Verify website hosting during site migrations, check if multiple domains owned by a client are on the same server IP (which could affect link equity in some scenarios), and troubleshoot indexing issues caused by server IP changes.

Email Deliverability Specialists

Look up the IP address of a mail server to cross-reference with blacklists, verify that MX record IPs have PTR records configured, and confirm that email is routing through the expected server infrastructure.

General Users

Satisfy curiosity about where a website is hosted, check if two websites are on the same server, or troubleshoot connectivity issues by confirming that a domain resolves to the expected IP address.

Why a Domain May Return Multiple IP Addresses

It's common for our tool to return multiple IP addresses for a single domain. This happens for several reasons:

  • Round-Robin DNS Load Balancing: The domain is configured with multiple A records, each pointing to a different server. DNS returns all IPs in rotating order to distribute traffic across servers. Google.com, for example, returns several IP addresses.
  • Anycast Routing: CDN providers like Cloudflare use anycast, where the same IP address is announced from multiple data centers worldwide. What looks like one IP may actually route to the nearest CDN node based on geography.
  • Dual-Stack IPv4/IPv6: When we return both IPv4 and IPv6 addresses, it means the domain supports both protocols. Modern operating systems and browsers prefer IPv6 when available.
  • Geographic Load Balancing: Some DNS services return different IPs based on the querying location. Since our tool uses Google's DNS in the US, results may differ from what users in other regions see.

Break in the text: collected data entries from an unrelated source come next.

Calculated properties

| Compound | Space group | System | Functional | Remark | Result | measured |
|---|---|---|---|---|---|---|
| InIr2Sr2Si | P4mm | - | r2SCAN meta-GGA | - | basal-plane resistivity due to electron-phonon scattering at room temperature 42.82 uOhm cm; ρph(300 K) along c 36.84 uOhm cm; λ 0.301; electronic MFP λe (T = 300 K) 6.186 nm | - |
| Cr2V | I4/mmm | - | DFT-LDA | - | mean atomic volume 11.3 Å³ per atom | - |
| Cu3Au-type Pt3Mn | - | (110) in-plane biaxial strain of +1.6% | DFT (PBEsol) | without LO-TO splitting | maximum zone-center phonon frequency (no LO-TO splitting) 209 cm^-1 | - |
| AlAgS2 | P3m1 | - | optB88-vdW | - | calculated band gap Eg 1.61 eV | AlAgS2 (chalcopyrite, I-42d): band gap = 3.13 eV |
| BaSrAg2SbAs | C2/m | - | PET-MAD-S 1.6+D3(BJ) (machine-learned potential) | - | Voigt–Reuss–Hill shear modulus 32.27 GPa; Hill Young's modulus EH 79.31 GPa; highest Γ-point phonon frequency of the simulation cell 173.4 cm^-1; BaSrAg2Sb2–BaSrAg2As2 mixing energy (P-3m1 endmembers as reference) 9.568 meV per atom; VRH Poisson's ratio 0.229; polycrystalline longitudinal elastic wave velocity vl 3.780 km/s | - |
| RhPt5 | P-62m | - | r2SCAN meta-GGA | - | mean atomic volume 15.1 Å³ per atom | - |
| LiPt4Cd3 | I4/mmm | - | r2SCAN meta-GGA | - | mean atomic volume 16.2 Å³ per atom | - |
| Mg2H2O3 | P-3m1 | uniaxial strain ε = -3% along [11-20] | rVV10 | - | mean atomic volume 8.5 Å³ per atom | - |
| AgInTe2 | I-42d | - | r2SCAN meta-GGA | - | lattice constant a 6.519 Å; c 12.83 Å; theoretical density 5.819 g/cm3; average nearest-neighbor distance 2.803 Å | a = 6.42, c = 12.59 Å (chalcopyrite, 298 K), density = 6.12 g/cm³ (chalcopyrite, X-ray) |
| Al3IrCa3Si2 | P-62m | - | r2SCAN meta-GGA | doubtful | N(E) within ~0.2 eV of EF 0.656 states/eV per atom | - |
| PdLaSi | P-6m2 | - | AM05 | - | N(E) within ~0.2 eV of EF 0.801 states/eV per atom; Fermi velocity averaged over the Fermi surface 3.603 10⁵ m/s | - |
| O1-NiO2 | - | - | DD-PBE0 | - | calculated band gap Eg 2.20 eV | - |
| stannite Cu2HgGeTe4 | I-42m | on the lattice of Cu2HgSnTe4 | r2SCAN meta-GGA | without LO-TO splitting | maximum zone-center phonon frequency (no LO-TO splitting) 205 cm^-1 | - |
| zinc-blende BAs | - | - | DFT-LDA | without LO-TO splitting | maximum zone-center phonon frequency (no LO-TO splitting) 704 cm^-1 | highest zone-centre phonon = 698 cm⁻¹ (zinc blende, single crystal, 294 K, Raman spectroscopy) |
| MgOCl | C2/m | - | HSE06+D3 | - | calculated min. direct gap 5.364 eV | - |
| bcc Mo | - | (110) in-plane biaxial strain of -0.8% | r²SCAN+D3(BJ) | - | N(E) within ~0.2 eV of EF 0.568 states/eV per atom; Fermi velocity averaged over the Fermi surface 8.445 10⁵ m/s; polarization-averaged intraband plasma energy 8.907 eV; bulk resistivity × MFP, directional mean 6.037 10⁻¹⁶ Ω m²; ΔE vs. the undeformed cell 3.068 meV per atom; average in-plane stress (σxx + σyy)/2 (tensile > 0) -4.075 GPa | Mo (Im-3m): product of resistivity and mean free path = 6.2 10⁻¹⁶ Ω m² (film, 295 K, by Fuchs' model, Fuchs-Sondheimer fit of resistivity against thickness); unstrained Mo (Im-3m): plasma energy = 7.5 eV |
| Co4Sc2BCSi2 | Amm2 | - | WC | - | N(E) within ~0.2 eV of EF 0.447 states/eV per atom | - |
| AgIrTe4 | P2/m | at 1 GPa | PET-OMAD-S (machine-learned potential) | - | mean atomic volume 25.1 Å³ per atom | - |
| Bi4YLa3 | Cmmm | - | WC | - | calculated band gap Eg 0.00 eV | - |
| CdBaCO3F2 | P63/m | - | SevenNet-0 (machine-learned potential) | - | ΔHf -2.30 eV atom⁻¹ | - |
| CSi3 | P-6m2 | +0.75% biaxial strain in the (0001) plane | DFT-LDA | - | N(E) within ~0.2 eV of EF 0.149 states/eV per atom | - |
| BiLiS2 | R-3m | (0001) in-plane biaxial strain of -0.75% | DFT-LDA | - | ΔE vs. the undeformed cell 0.927 meV per atom; average in-plane stress (σxx + σyy)/2 (tensile > 0) -0.870 GPa | - |
| Mg2SrN2 | P-3m1 | uniaxial strain ε = -1.5% along [1-100] | r2SCAN meta-GGA | - | mean transverse normal strain 0.332 % | - |
| NiScSi | P-62m | using the ScNiAl cell parameters | HSE12s | - | calculated band gap Eg 0.00 eV | - |
| GaAl2Co2Si | Imma | - | HISS | doubtful: the run may have ended in a false, metastable or unconverged electronic or spin state | net spin moment 0.01 Bohr magnetons per atom | - |
| Y3SbTe2 | Immm | - | r2SCAN meta-GGA | without LO-TO splitting | maximum zone-center phonon frequency (no LO-TO splitting) 183 cm^-1 | - |
| Mg4CdO5 | I-4m2 | shear strain of +2.25% between the [001] and [100] directions | DFT (PBEsol) | - | static relative permittivity 7.1 | - |
| BiZnI | Cmcm | uniaxial strain ε = -0.8% along [001] | r²SCAN+D3(BJ)-ATM | - | calculated min. direct gap 0.260 eV | - |
| RbCs2I3 | P-3m1 | using the Cs2RbBr3 cell parameters | HSE06 hybrid DFT | - | calculated band gap Eg 5.21 eV | - |
| Sc2Se2Te | Immm | - | DFT-LDA | - | Voigt–Reuss–Hill shear modulus 34.07 GPa; Hill Young's modulus EH 83.62 GPa; VRH Poisson's ratio 0.227; polycrystalline longitudinal elastic wave velocity vl 4.400 km/s; transverse sound velocity vt of the polycrystalline aggregate 2.614 km/s | - |
| MoZr2 | Fmmm | - | PET-OMAD-S (machine-learned potential) | - | mean atomic volume 19.6 Å³ per atom | - |
| PdIr2Zr | P4/mmm | - | DFT (PBEsol) | without LO-TO splitting | maximum zone-center phonon frequency (no LO-TO splitting) 217 cm^-1 | - |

Frequently Asked Questions: Domain to IP Lookup

Why does the IP address change when I look up the same domain multiple times?

If a domain uses round-robin DNS or GeoDNS, different IP addresses may be returned on successive queries to distribute traffic. CDNs like Cloudflare use anycast routing, meaning the "same" IP address routes to different physical servers based on your network location. This is by design and indicates a properly configured, scalable hosting setup.

Can I find out who owns or where an IP address is hosted?

After getting the IP address from our Domain to IP tool, you can use an IP geolocation or WHOIS lookup tool to find out which country, region, and ISP the IP belongs to, and which organization has been allocated that IP block. This is done through ARIN (Americas), RIPE (Europe), APNIC (Asia-Pacific), and other Regional Internet Registries.

What does 'No DNS records found' mean?

This typically means the domain does not exist, is not configured with A or AAAA records, or the domain is expired and has been removed from the DNS system. It could also occur if you made a typo in the domain name. Double-check the spelling and try again.

Is looking up someone else's domain IP address legal?

Yes. DNS is a public system by design. Every internet-connected computer performs IP address lookups constantly just to function normally. Querying DNS records for any domain is entirely legal, publicly accessible, and is a standard practice for system administrators, security researchers, and developers.

Why are IPv4 and IPv6 addresses shown separately?

IPv4 (A records) and IPv6 (AAAA records) are separate record types in the DNS system, and a server must be explicitly configured to support both. We show them separately so you can clearly see which protocols are supported and confirm both versions are configured correctly for dual-stack deployments.